How do I delete everything after second occurrence of quotes using the command line?
Using awk:
awk -v RS='"' -v ORS='"' 'NR==1{print} NR==2{print; printf"\n";exit}' file
This sets the record separator to "
. So, we want to print the first two records and then we are done. In more detail:
-
-v RS='"'
This sets the input record separator to a double quote.
-
-v ORS='"'
This sets the out record separator to a double quote.
-
NR==1{print}
This tells awk to print the first line.
-
NR==2{print; printf"\n";exit}
This tells awk to print the second line, then print a newline character, and then exit.
Using sed
sed -r 'H;1h;$!d;x; s/(([^"]*"){2}).*/\1/' file
This reads the whole file in at once. So, if the file is huge, don't use this approach.
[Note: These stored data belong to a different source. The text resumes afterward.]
First-principles data

According to r2SCAN+rVV10, a (010)-oriented surface of CdZn2Te3 (cadmium zinc telluride) in Cc has an E_vac − E_VBM of 5.42 eV.

At the r2SCAN level, the (110) surface of Ti2Sn3O10 in P-421m shows an E_vac − E_VBM of 7.74 eV.

According to r2SCAN+rVV10, the (102) surface of CdIn2SiAs4 in I-42m has an E_vac − E_VBM of 5.20 eV.

According to r2SCAN, a (001)-oriented surface of HfVO4 (hafnium vanadium oxide) in C2/m has an E_vac − E_VBM of 5.62 eV.

According to r2SCAN, a (010)-oriented surface of La2IrO6 (lanthanum iridium oxide) in P212121 has an E_vac − E_VBM of 4.49 eV.

At the r2SCAN+rVV10 level, a (100)-oriented surface of perovskite lanthanum lutetium oxide shows an E_vac − E_VBM of 5.52 eV.

At the r2SCAN level, a (101)-oriented surface of La3 O7 Sb1 in Cmcm shows an E_vac − E_VBM of 5.88 eV.

Measurements on TlI (Cmcm) find an ionisation energy of 5.6 eV (photoelectric emission). At the r2SCAN+rVV10 level, a (110)-oriented surface of cubic thallium monoiodide shows an E_vac − E_VBM of 5.68 eV.

According to r2SCAN+U, a (121)-oriented surface of mariinskite (beryllium chromite) has an E_vac − E_VBM of 5.63 eV.

At the r2SCAN+rVV10 level, a (101)-oriented surface of scheelite-type bismuth orthoarsenate shows an E_vac − E_VBM of 6.55 eV.

According to r2SCAN, a (10-2)-oriented surface of CaNbO4 (calcium niobium oxide) in P21/c has an E_vac − E_VBM of 6.37 eV.

At the r2SCAN level, the (11-3) surface of La2ZnSnO6 in P21/c shows an E_vac − E_VBM of 6.04 eV.

According to r2SCAN+rVV10, the (100) surface of BaHfS3 in Pnma has an E_vac − E_VBM of 6.15 eV.

At the r2SCAN level, a (102)-oriented surface of AgZn2InTe4 (silver zinc indium telluride) in I-42m shows an E_vac − E_VBM of 5.34 eV.

At the r2SCAN level, the (100) surface of MgCd2S3 in Cmc21 shows an E_vac − E_VBM of 6.63 eV.

At the r2SCAN level, a (10-1)-oriented surface of C2 Cs1 N5 in C2/c shows an E_vac − E_VBM of 7.12 eV.

According to r2SCAN+rVV10, a (102)-oriented surface of ordered Mg0.75Zn0.25Te in I-42m has an E_vac − E_VBM of 5.91 eV.

According to r2SCAN+rVV10, the (100) surface of Sr7W4O19 in C2/m has an E_vac − E_VBM of 6.24 eV.

At the r2SCAN level, a (100)-oriented surface of B2 Ba1 Ge2 Na4 O30 Si10 in P-1 shows an E_vac − E_VBM of 5.83 eV.

At the r2SCAN+rVV10 level, a (001)-oriented surface of As1 Sb1 Se3 in Pnma shows an E_vac − E_VBM of 5.32 eV.

At the r2SCAN+rVV10 level, a (100)-oriented surface of Sn5S6 (tin sulfide) in C2/m shows an E_vac − E_VBM of 5.43 eV.

At the r2SCAN+rVV10 level, a (100)-oriented surface of BiAlO3 (bismuth aluminum oxide) in Pcca shows an E_vac − E_VBM of 5.99 eV.

According to r2SCAN+U, a (100)-oriented surface of Cs1 Fe1 O4 Si1 in Pna21 has an E_vac − E_VBM of 5.22 eV.

According to r2SCAN, a (100)-oriented surface of merwinite (tricalcium magnesium disilicate) has an E_vac − E_VBM of 6.50 eV.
DFT-PBEsol predicts that SnMgPbS3 (P3m1, no. 156) has a G_VRH of 32.51 GPa, an E_Hill of 83.61 GPa, an elastic stiffness constant C11 of 100.9 GPa, an elastic stiffness constant C12 of 41.11 GPa, an elastic stiffness constant C13 of 50.18 GPa and an elastic stiffness constant C33 of 102.2 GPa. PET-OMAD-S (machine-learned potential) predicts that Hf2PbBaO6 (Imm2, no. 44) has a G_VRH of 75.77 GPa, an E_Hill of 192.8 GPa, a Poisson's ratio (Hill) of 0.272, a longitudinal wave speed cL in a polycrystal of 5.097 km s⁻¹, an isotropic aggregate VS of 2.851 km s⁻¹ and a ΘD (elastic) of 390.1 K.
First-principles data

Al2B3N5 [Imm2], +2% biaxial strain in the (001) plane, other dimensions held by HSE06+BSE => refractive index at 589 nm including excitonic effects 2.203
| Formula | Symmetry | System | Functional | Result |
|---|---|---|---|---|
| MgZnCl4 (magnesium zinc chloride) | C2/m, #12 | -1.6% (100) biaxial strain | HSE06@PBE | calculated Eg 5.95 eV |
| RbBe3CoF9 (rubidium beryllium cobalt fluoride) | P-6c2, #188 | - | r²SCAN | total magnetic moment per atom 0.21 Bohr magnetons per atom |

Simulation summary

amorphous TiO2, one Ne atom, at one cell's lowest site, centred 2.27 Å from the nearest atom of the undisturbed glass, closest contact Ne to O 2.43 Å by r2SCAN+rVV10 (remark: not checked against measurements; a learned potential made the glass) → gas insertion energy E_ins (w.r.t. the free gas, negative for binding) 0.21 eV, zero-point correction to the dissolution energy 0.03 eV
Ti2N in P42/mnm, Pt on N's site by PBEsol on r2SCAN geometries (remark: not checked against measurements) → Pt impurity formation energy, referenced to bulk Pt and N2 6.91 eV
Ta2N in P-31m, interstitial F, most stable site, F next to 4 Ta and 3 N, F taken from F2 gas by RPBE on rescaled r2SCAN geometries (remark: not checked against measurements) → heat of solution without zero-point correction 0.31 eV, ΔE_sol (with r2SCAN ZPE correction) 0.38 eV
interstitial Sr in organosilicate glass (SiCOH) with CH2 making up a quarter of the inter-silicon bridges, net charge +2, Fermi energy at midgap, cell average over ground-state sites by HSE06 on r2SCAN geometries (remark: not checked against measurements; the glass is a bond-switching model) → incorporation energy relative to an isolated Sr atom -2.83 eV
| compound | space group | case | observed | method | result |
|---|---|---|---|---|---|
| tetragonal Ga2SSe2 | I41md | - | - | PBEsol | calculated energy gap 1.8 eV |
| t-lanthanum orthoniobate | - | biaxially strained by +1.6% in the (001) plane | unstrained LaNbO4 (C2/c): volume 13.95 Å³/atom (diffraction) | r²SCAN | volume 14 Å^3/atom |
| cubic Au3Si | Pm-3m | - | - | vdW-DF-C09 | density of electronic states g(E) within roughly 0.2 eV on either side of the Fermi level 0.352 states/eV per atom; avg. Fermi velocity vF 8.416 10⁵ m/s |
| SnHfSi2O7 | C2 | - | - | PBEsol | formation energy -2.7 eV/atom |
| Au2AgAl | Immm | - | - | HSE06 | volume 17 Å^3/atom |
| orthorhombic dicalcium cuprate | Immm | +1% [001] uniaxial strain | - | PBEsol | density of electronic states g(E) within roughly 0.2 eV on either side of the Fermi level 0.119 states/eV per atom; E(ε) − E(0) 0.787 meV per atom; uniaxial normal stress (compression negative) 2.088 GPa |
| Ba4PoTe3 | Pm-3m | +2.4% biaxial strain in the (001) plane | - | PBEsol | volume 44 Å^3/atom |
| RaAlInTe4 | I222 | +1.2% uniaxial strain along [100] | - | HSE06 | calculated minimum direct band gap 2.237 eV; E(ε) − E(0) 0.815 meV per atom; uniaxial normal stress (compression negative) 0.554 GPa |
| hexagonal KInO2 | P63/mmc | - | - | SevenNet-0 (machine-learned potential) | formation energy -1.6 eV/atom |
| orthorhombic Ga2AlNP2 | Imm2 | 2 GPa | - | HSE06 | calculated minimum direct band gap 1.227 eV |
| MgPb3O4 | P-43m | - | - | GAM | formation energy -1.1 eV/atom |
| Ca2AgSi | Fm-3m | - | - | HSE12s | calculated energy gap 0.0 eV |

| Formula | Symmetry | Case | Method | Remark | Result |
|---|---|---|---|---|---|
| GaAl3Sb4 | P3m1 | - | TASK | - | calculated band gap 1.24 eV |
| Ta2V2WFe | P4mm | - | PBEsol | - | bulk modulus 229 GPa |
| SrCaPt3Zn | R3m | at 10 GPa | PBEsol | without LO-TO splitting | highest zone-center phonon 273 cm-1 |
| LiTaRuPb | F-43m | - | PBEsol | - | calculated band gap 0.79 eV |
| Sr2ScBiO6 | I4/m | - | r2SCAN | - | density 6.316 g/cm³; mean distance to the nearest neighbour 2.188 Å; lattice constant a 5.756 Å; lattice constant c 8.334 Å; mean distance from the Bi site to its 6 nearest neighbours 2.085 Å |
| CdZn2SSe2 | Cm | +3% uniaxial strain along [100], other dimensions held | PBEsol | - | calculated band gap 0.83 eV |
| In3AlSb3As | Pmm2 | - | PBEsol | - | volume 31.3 Å³/atom |
| Fr2MoOBr5 | I4mm | on the lattice of Fr2MoOCl5 | TPSS | - | calculated band gap 0.77 eV |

First-principles data

r²SCAN+rVV10 run on LaSCl (P4/nmm) finished: conduction-band effective mass = 1.60 m₀
r²SCAN+U+rVV10 run on monoclinic Fe2TlLiBr8 (C2/m) finished: conduction-band effective mass = 28.00 m₀
r²SCAN+rVV10 run on K3AlS3 (C2/m) finished: conduction-band effective mass = 0.40 m₀
r²SCAN+rVV10 run on orthorhombic AlInBa2Te5 (Cmc21) finished: conduction-band effective mass = 0.81 m₀
r²SCAN+rVV10 run on rhombohedral CuK2Cs3P2 (R-3m) finished: conduction-band effective mass = 0.52 m₀
r²SCAN+rVV10 run on C15H15NO (P21) finished: conduction-band effective mass = 4.50 m₀
DFT (r2SCAN) run on tetragonal BeZnGe2N4 (I-4) finished: conduction-band effective mass = 0.27 m₀
DFT (r2SCAN) run on cubic ordered LaIn0.125Al0.875O3 (Pm-3m) finished: conduction-band effective mass = 0.62 m₀
DFT (r2SCAN) run on cubic Gd2SrO4 (Fd-3m) finished: conduction-band effective mass = 0.48 m₀
DFT (r2SCAN) run on trigonal Rh2CaP2 (P3221) finished: conduction-band effective mass = 0.48 m₀
DFT (r2SCAN) run on LaCuF5 (C2/c) finished: conduction-band effective mass = 23.00 m₀
r²SCAN+U+rVV10 run on monoclinic cesium hexabromotungstate(V) (C2/c) finished: conduction-band effective mass = 2.90 m₀
DFT (r2SCAN) run on hexagonal Pb7Br2F12 (P-6) finished: conduction-band effective mass = 1.50 m₀
DFT (r2SCAN) run on KEr(SO4)2 (P21/c) finished: conduction-band effective mass = 3.40 m₀
r²SCAN+U run on Na2FeGeCl6 (P1) finished: conduction-band effective mass = 5.80 m₀
r²SCAN+rVV10 run on C14H10Cl2N4 (C2/c) finished: conduction-band effective mass = 4.90 m₀
r²SCAN+rVV10 run on C4H6CdN8S2 (P21/c) finished: conduction-band effective mass = 5.00 m₀
DFT (r2SCAN) run on monoclinic NpUO5 (C2/c) finished: conduction-band effective mass = 4.10 m₀
r²SCAN+rVV10 run on triclinic CrPd2O6 (P-1) finished: conduction-band effective mass = 4.30 m₀
r²SCAN+rVV10 run on monoclinic Er2DyLi3Te6 (C2/m) finished: conduction-band effective mass = 0.39 m₀
r²SCAN+rVV10 run on SeO2 (P42/mbc) finished: conduction-band effective mass = 0.73 m₀
DFT (r2SCAN) run on monoclinic HfFeKS3 (P21/m) finished: conduction-band effective mass = 0.77 m₀
DFT (r2SCAN) run on tetragonal WIn2O6 (P42/mnm) finished: conduction-band effective mass = 0.65 m₀
DFT (r2SCAN) run on CuFe2S4 (R3m) finished: conduction-band effective mass = 2.70 m₀
r²SCAN+rVV10 run on monoclinic NbLiI6 (C2/m) finished: conduction-band effective mass = 1.20 m₀
DFT (r2SCAN) run on orthorhombic ordered Sn0.5Ge0.5O2 (Cmmm) finished: conduction-band effective mass = 0.23 m₀
r²SCAN+rVV10 run on triclinic C12H13ClN2OS (P-1) finished: conduction-band effective mass = 14.00 m₀
DFT (r2SCAN) run on monoclinic CrSrN2 (P21/c) finished: conduction-band effective mass = 1.50 m₀
DFT (r2SCAN) run on Ca2SiO4 (P21/m) finished: conduction-band effective mass = 0.58 m₀
DFT (r2SCAN) run on monoclinic Gd3ONSe2 (C2/m) finished: conduction-band effective mass = 1.10 m₀
r²SCAN+rVV10 run on triclinic C18H12CrN3O2 (P-1) finished: conduction-band effective mass = 9.00 m₀
DFT (r2SCAN) run on monoclinic BiYO3 (C2/m) finished: conduction-band effective mass = 0.77 m₀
Calculated properties

crystal & space group & functional & remark & total magnetic moment per atom [μB per atom] \\
\hline
monoclinic K$_{15}$In$_{7}$Ir$_{8}$O$_{30}$ & Cm & r2SCAN & - & 0.00 \\
cubic Ba$_{4}$HfBi$_{4}$ & P$\bar{4}$3n & r2SCAN+rVV10 & - & 0.00 \\
orthorhombic Bi$_{2}$ThHfO$_{7}$ & Cmcm & PBEsol & - & 0.00 \\
hexagonal WMoO$_{6}$ & P$\bar{6}$ & r2SCAN & - & 0.00 \\
triclinic CuMo$_{2}$O$_{7}$ & P$\bar{1}$ & r2SCAN+U & the magnetic order is undecided & 0.00 \\
tetragonal SrSnN$_{2}$ & P4/nmm & r2SCAN & - & 0.00 \\
monoclinic Sc$_{6}$GeS$_{3}$ & P2$_{1}$/m & r2SCAN+rVV10 & - & 0.00 \\
trigonal La$_{7}$RhTi$_{7}$NbSb$_{8}$O$_{48}$ & P3 & r2SCAN & the magnetic order is undecided & 0.04 \\
orthorhombic InSnNb$_{2}$S$_{4}$ & Pmm2 & r2SCAN+rVV10 & - & 0.00 \\
Nb9As4S8 & P-62m & B3LYP & - & 0.00 \\
rhombohedral LiAl$_{5}$Sb$_{5}$I & R3m & r2SCAN+rVV10 & - & 0.00 \\
monoclinic PtZn$_{3}$ & Cm & r2SCAN & - & 0.00 \\
rhombohedral NaAg$_{3}$Ge$_{4}$Si$_{3}$S$_{12}$ & R3c & r2SCAN+rVV10 & - & 0.00 \\
monoclinic Ca$_{5}$MgCd$_{4}$O$_{10}$ & C2/m & r2SCAN+rVV10 & - & 0.00 \\
monoclinic BaFe$_{7}$Sc$_{15}$InS$_{32}$ & Cm & r2SCAN & - & 0.07 \\
cubic As$_{4}$S$_{3}$ & P2$_{1}$3 & r2SCAN+rVV10 & - & 0.00 \\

It works as follows:
-
H;1h;$!d;x
This is a useful sed idiom: it reads the whole file in at once.
-
s/(([^"]*"){2}).*/\1/
This looks for the second
"
and then deletes all text which follows the second quote.The regex
(([^"]*"){2})
captures all text up to and including the second double quote and saves it in group 1. The regex.*
captures everything that follows to the end of the file. The replacement text is group 1,\1
.
Using Perl:
< infile perl -0777 -pe 's/((.*?"){2}).*/$1/s' > outfile
-
-0777
: slurps the whole file at once instead of one line at the time -
-p
: places awhile (<>) {[...]}
loop around the script and prints the processed file -
-e
: reads the script from the arguments
Perl command breakdown:
-
s
: asserts to perform a substitution -
/
: starts the pattern -
((.*?"){2})
: matches and groups any number of any character zero or more times lazily within the current file (i.e. it matches the least times as possible, stopping when the following pattern starts to match) before a"
character, twice -
.*
: matches any number of any character zero or more times greedily within the current file (i.e. it matches the most times as possible) -
/
: stops the pattern / starts the replacement string -
$1
: replaces with the first captured group -
/
: stops the replacement string / starts the modifiers -
s
: treats the whole file as a single line, allowing.
to match also newlines